# [EXERCISE AIM]
Line count for the string "RPBE": give the number of lines in the data below that contain it, and nothing more.

(Records from a data source)
○ ○ ○ ○ ○

A C atom (bonded to 3 H and C; 1.8 Å above the adsorbate-free surface's top heavy atom) of intact adsorbed GaEt3 on bare monoclinic HfO2(-111) (coverage 0.76 per nm²) was studied in r2SCAN ΔSCF on r2SCAN+rVV10 geometries (remark: its lab check passed, but had no case like this), where its core-level C 1s binding energy (from the vacuum level of the adsorbate-free surface, calibrated to one measured line) equals 289.72 eV.

The reaction HfCp(NMe2)3 → C11H22HfN3* + H* (by C-H scission; HfCp(NMe2)3 = (cyclopentadienyl)tris(dimethylamido)hafnium) at a full inhibitor layer of isopropanol (bound by iPrOH → C3H7O* + ½ H2; 4.0 per nm²) on clean W(110) (1.48 nm² cell, gas at 10 Pa) was studied in transition-state theory on optB88-vdW//r2SCAN+rVV10 (remark: not checked against measurements; assumes that the H is carried off; the top may be a constrained point on the way into the layer; with estimated vibrations), where its log10 of the net rate per site in s⁻¹, ignoring competing reactions (150 °C) equals -20.8, its log10 of the net rate per site in s⁻¹, ignoring competing reactions (250 °C) equals -18.2 and its log10 of the net rate per site in s⁻¹, ignoring competing reactions (350 °C) equals -16.4.

An oxygen–boron defect pair (O_As–B_Ga) in zincblende GaAs (in its lowest form at each charge) was studied in DFT-HSE06, where its lowest principal value of the elastic dipole (positive if it expands the crystal) (charge +1, Fermi level at the valence band top) equals -7.0 eV, its middle principal value of the elastic dipole (positive if it expands the crystal) (charge +1, Fermi level at the valence band top) equals -3.9 eV and its highest principal value of the elastic dipole (positive if it expands the crystal) (charge +1, Fermi level at the valence band top) equals 2.5 eV.

the elementary step SiHF₃* → SiHF₂* + F* on Si-terminated MoSi₂(101̄1) (hexagonal phase) was studied in rev-vdW-DF2 (remark: not checked against measurements; the surface itself rearranges; a pose with a barely broken bond is lower), where its reaction energy (each species adsorbed separately) equals -0.13 eV.

An O atom (bonded to 3 In and 1 Ga; 3.78 Å from the defect) at an O vacancy holding two H (charge +2; as one H on metal and a hydroxyl; the missing O was bonded to 3 In; nearest metals In at 1.8 Å, In at 2.2 Å, In at 2.3 Å, In at 3.7 Å and In at 3.7 Å) in amorphous indium gallium oxide with an atomic In:Ga ratio of 3:1 was studied in DFT-r2SCAN (remark: such values missed their lab check; a learned potential made the glass), where its quadrupole coupling C_Q of ¹⁷O equals 2.49 MHz and its field-gradient asymmetry η equals 0.20.

Within r2SCAN on HSE06 geometries, a manganese-for-zinc substitution in wurtzite ZnO (charge +2, spin 3/2, about Cs symmetry, nucleus: Zn with 4 O at 1.93 to 2.13 Å, 3.32 Å from the atom with the most spin, mean of 2 alike) (remark: the isotropic part lacks core polarization) is found to have an isotropic ⁶⁷Zn hyperfine coupling a of 2.87 MHz and an axial ⁶⁷Zn hyperfine coupling b (A∥ = a + 2b) of 0.23 MHz.

the gas-phase reaction TiCl3(OEt) → TiCl3 + OEt was studied in PBE0-D3(BJ) (remark: not checked against measurements), where its bond dissociation enthalpy at 298 K equals 376.4 kJ/mol and its reaction entropy at 298 K and 1 bar equals 177 J/(mol K).

Within DFT (LDA), polar Pca2₁ HfO₂ containing Al on 6.25% of cation sites together with compensating O-site vacancies on 1.56% of O sites (stress-free, one quasi-random Hf30Al2O63 cell, uniform polarization reversal through the tetragonal structure) (remark: the same calculation in r2SCAN+rVV10 missed its lab check; the tetragonal structure is distorted; real films switch at far lower fields) is found to have an intrinsic coercive field from the path's steepest slope (forward) of 12.5 MV/cm and an intrinsic coercive field from the path's steepest slope (backward) of 9.0 MV/cm.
Computed values

| crystal | symmetry | theory | remark | result |
|---|---|---|---|---|
| RuCoAl₂ | Fm3̄m, #225 | PBE | - | bulk modulus 191 GPa |
| MnFeNi₆ | P4/mmm, #123 | PBEsol | - | density of states N(E) averaged over approximately EF ± 0.2 eV 0.756 states/eV per atom; spin polarization near EF -36.18 %; highest spin magnetic moment among all atomic sites 3.280 μB |
| GeCSi₂O₈ | C2, #5 | MACE-MPA-0 (machine-learned potential) | without LO-TO splitting | highest Γ-point phonon frequency 1114 1/cm |
| Pd₃Te | Fm3̄m, #225 | LDA | - | a 6.335 Å; calculated density 11.68 g cm⁻³; average nearest-neighbor distance ⟨dNN⟩ 2.743 Å |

Computed values

| compound | space group | system | theory | remark | electron affinity [eV] | expt. |
|---|---|---|---|---|---|---|
| (010)-oriented MnGa2O4 surface | C2/m, #12 | 4.5 Å thick layer | DFT (r2SCAN) | not the ground state | 3.66 | - |
| (010)-oriented Sc2Se3 surface | P2_1/m, #11 | 3.8 Å thick layer | r²SCAN+D3(BJ)-ATM | - | 4.17 | - |
| SrTiO3 | P21/m | (010) surface, 7.7 Å film | hybrid DFT (HSE06) | - | 1.09 | SrTiO3 (perovskite, Pm-3m): electron affinity = 4.1 eV (single crystal) |
| (100)-oriented Hg2SnSiAs4 surface | I-4, #82 | 6.0 Å thick layer | DFT (r2SCAN) | - | 3.97 | - |
| AsP | P3m1 | sheet, 1 layer | HISS | doubtful: this k-mesh is coarse for a metal | 3.98 | - |
| (010)-oriented LaO2 surface | C2/m, #12 | 10.2 Å thick layer | DFT (LDA) | - | 1.39 | - |
| ZrTi3Se8 | - | sheet | DFT (r2SCAN) | - | 5.45 | - |
| CsYMnBr6 | P312 | (11-20) surface, 14.0 Å film | DFT (PBEsol) | - | 3.79 | - |
| RbLiPdF6 | P312 | (11-20) surface, 5.2 Å film | BEEF-vdW | - | 6.92 | - |
| (100)-oriented In2AlAs3 surface | C2, #5 | 18.9 Å thick layer | HSE12 | - | 3.87 | - |
| (100)-oriented CsYbI3 surface | Pnma, #62 | 8.6 Å thick layer | BEEF-vdW | 4f levels left out | 2.86 | - |
| In3GaTe2Se2 | - | 2D sheet | DFT (r2SCAN) | doubtful | 4.38 | - |
| K2HgCl4 | C2/m | (001) surface, 13.8 Å film | hybrid DFT (HSE06) | - | 2.69 | - |
| Ga2SeS | R3m, #160 | 2D sheet, number of layers: 1 | rev-vdW-DF2 | doubtful | 3.98 | - |
| CaYIr | - | thin film exposing the (110) face, film thickness ~7 Å | SCAN+rVV10 | - | 3.13 | - |
| (010)-oriented MgPb3S3Se surface | Cm, #8 | 8.2 Å thick layer | r²SCAN+rVV10 | - | 3.21 | - |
With SevenNet-0 (machine-learned potential), we obtain for CaSc2ZrO6 (R-3) a formation energy of -3.4 eV per atom.
Calculations on Nb2B3 (Imm2) with MS2 yield a formation energy of -0.5 eV per atom.
Calculations on ordered AlP0.125As0.875 (R3m) with r2SCAN+D3(BJ)-ATM (remark: doubtful: it includes the strain energy of another functional's geometry) yield a formation energy of -0.6 eV per atom.
With DFT-LDA, we obtain for CsO8S2Sc (P-3m1) a formation energy of -2.4 eV per atom. Experimentally, CsO8S2Sc (trigonal, anhydrous alum type, P321) has a formation enthalpy of -619.4 kcal/mol (298 K, solution calorimetry).
With mBEEF, we obtain for HfInSn (Cmcm) (remark: doubtful: it includes the strain energy of another functional's geometry) a formation energy of -0.3 eV per atom.
Calculations on Ag2MgPbS4 (P-42m) with PET-OMAD-S (machine-learned potential) yield a formation energy of -0.4 eV per atom.
With PET-OMat-S (machine-learned potential), we obtain for AsBaNi2Sb (I4mm) a formation energy of -0.6 eV per atom.
Calculations on AlHf2 (P-62m) with HSE yield a formation energy of -0.2 eV per atom.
Within HSE06, the potassium zinc arsenide KZnAs (space group P6₃/mmc) is found to have a computed least direct gap of 1.24 eV.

r2SCAN meta-GGA run on N vacancy in an O-enriched stack of amorphous HfO₂ between TiN(111) electrodes, 5.2 extra O per nm², within the electrode, d = 3.6 Å from interface 1, site with 6 Ti bonds, 8.6×10¹³ cm^-2 (remark: one site in one model; the oxide holds a little charge at the Fermi level; only its sign was checked against measurements) finished: ΔΦe, positive for increasing effective work function = -0.01 eV
HSE06 on r2SCAN geometries run on amorphous InGaZnO_x (In/Ga/Zn molar ratio 1/1/4), O atom (bonded to 2 In and 2 Zn; 3.27 Å from the defect) at an O vacancy (charge +2; the missing O was bonded to 2 In and 2 Zn; nearest metals Zn at 2.4 Å, In at 2.4 Å, In at 2.4 Å, Zn at 2.9 Å and Zn at 3.4 Å) (remark: such values missed their lab check; a learned potential made the glass) finished: ¹⁷O quadrupole coupling constant (C_Q) = -3.12 MHz
RPBE//rev-vdW-DF2 run on cyclo[CCCH₂CH₂CHCHCH₂CH]_ad + O_ad → cyclo[CCCH₂CH₂CCHCH₂CH]_ad + OH_ad on the (0001) surface of Ru (remark: not checked against measurements) finished: ΔE of reaction with adsorbates at infinite separation = 0.59 eV
one-shot HSE06 on r2SCAN+rVV10 orbitals and geometries run on free-standing (001) slab of polar orthorhombic (Pca21) Hf₀.₅Zr₀.₅O₂ with 6 cation layers, clean slab, polar axis along c, alternating Hf/Zr layers, in-plane lattice constants optimized, areas and face polarity labels taken from the as-cut slab (remark: not checked against measurements; the film left that phase as it relaxed, and what it became depends on the search; the k-mesh can miss a band edge) finished: ionisation potential at the positive polar surface = 9.11 eV, VBM depth below the vacuum level of the negative polar face = 9.10 eV, electron affinity (EA) on the face with positive polarisation charge = 3.02 eV, electron affinity (EA) on the face with negative polarisation charge = 3.01 eV, calculated band gap (counting any surface states) = 6.1 eV
RPBE//r2SCAN+rVV10 run on SiO₂(101) (α-cristobalite, 4.9 F/nm²), etch step (*O)3SiF + HF(g) + H2O(g) → (*O)2SiF2 + *OH + H2O(g) (HF breaking the Si-O back bond, with H2O as the proton's relay), 1.63 nm² surface cell (remark: not checked against measurements) finished: co-adsorption energy of the two reactant molecules (negative if bound) = -0.31 eV, ΔE_rxn with reactants and products at infinite separation = 0.67 eV, ΔEr for the most favorable site identified (isolated reactants → isolated products) = -0.03 eV, final-state energy relative to the separated reactants (products still adsorbed) = 0.41 eV
r2SCAN meta-GGA run on AlN (space group P6₃mc, no. 186), ordered alloy formed by replacing 1 out of every 8 Al atoms with C, wurtzite-type, uncharged Al₇CN₈ cell in space group P3m1, [0001] tensile loading with all other stresses relaxed to zero (remark: run without spin, though a magnetic state lies lower at the highest stress; past the peak, where the crystal may have given way) finished: transverse strain perpendicular to the loading direction and to [21̄1̄0] at 8.8% tensile strain = -1.6 %
ωB97M-V/SMD//B3LYP-D4 with 12 explicit outer waters and a learned potential's vibrations run on aqueous conversion of [Zn(NO3)(H2O)5]⁺ (octahedral, singlet, ligand bound by 1 O) to [Zn(NO3)(H2O)4]⁺ (trigonal bipyramidal, singlet, ligand bound by 1 O), balanced by liquid water; ligand, in any protonation state: nitrate (remark: not checked against measurements; unsure by about 10 kJ/mol) finished: change in standard Gibbs free energy at 25 °C = 14.0 kJ mol⁻¹
PBEsol on r2SCAN+rVV10 geometries run on a free-standing (001) film of 6 cation layers cut from monoclinic (P21/c) ZrO2, with 2 H2O taken up on each face per 27 Å² cell (remark: not checked against measurements) finished: relative energy (references: bulk monoclinic P21/c and free H₂O, 0 K) = -38.2 meV per cation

Computed values

KAl2NbO6 in C2/c, (001) surface, 5.7 Å film by HISS+SOC → ionization potential (IP) 7.74 eV
Cs2Tl3Cl5(010) surface in #12, 9.1 Å film by HSEsol → ionization potential (IP) 5.74 eV
In2TeS(110) surface in #31, 9.4 Å film by PBEsol → ionization potential (IP) 4.98 eV
In3GaP4(100) surface in #121, 14.4 Å film by LDA → ionization potential (IP) 5.44 eV
Sr2HgAsSb in Cmc21, (010) surface, 16.7 Å film by BLYP+D3 → ionization potential (IP) 2.02 eV
Ga3AlN4(11-20) surface in #160, 7.9 Å film by HSEsol+SOC → ionization potential (IP) 6.39 eV
La2STe2(010) surface in #36, 8.8 Å film by rev-vdW-DF2 → ionization potential (IP) 4.14 eV
BiSeI in #11, 2D sheet, 2 layers by PBEsol+D3(BJ) → ionization potential (IP) 6.03 eV; vs observed: BiSeI (Pnma): ionisation energy 6.3 eV (approximate; BiOI contamination observed on sample surface)
GaAl4AsSb4(100) surface in #44, 8.6 Å film by PBEsol → ionization potential (IP) 4.93 eV
Pb4SnS4Se(010) surface in #44, 8.9 Å film by r2SCAN → ionization potential (IP) 4.38 eV
IrPTe(001) surface in #14, 12.1 Å film by optPBE-vdW → ionization potential (IP) 4.98 eV
stannite Cu2CdGeSe4(100) surface in #121, 5.7 Å film by r2SCAN → ionization potential (IP) 5.44 eV
CsCo3O6(010) surface in #12, 8.4 Å film by HISS (remark: doubtful: this k-mesh is coarse for a metal) → ionization potential (IP) 7.36 eV
CuIn2PSe2(100) surface in #119, 10.3 Å film by HSE12 → ionization potential (IP) 5.06 eV
Pd2SeS3 in #7, 2D sheet, 2 layers by HSE06 → ionization potential (IP) 5.69 eV
Pb2CdSSe2(010) surface in #44, 8.9 Å film by HSE12s → ionization potential (IP) 4.71 eV
IrSbP(010) surface in #14, 6.2 Å film by sX-LDA → ionization potential (IP) 5.35 eV
NaFeGe2O6(001) surface in #15, 7.9 Å film by r2SCAN (remark: not the ground state) → ionization potential (IP) 6.51 eV
CsKNa2Te2(10-10) surface in #164, 13.9 Å film by MS-PBEl → ionization potential (IP) 3.97 eV
CdSiN2 in Pna21, (010) surface, 6.7 Å film by SCAN+rVV10 → ionization potential (IP) 5.78 eV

○ ○ ○ ○ ○

# [SOLVED PROBLEM]
2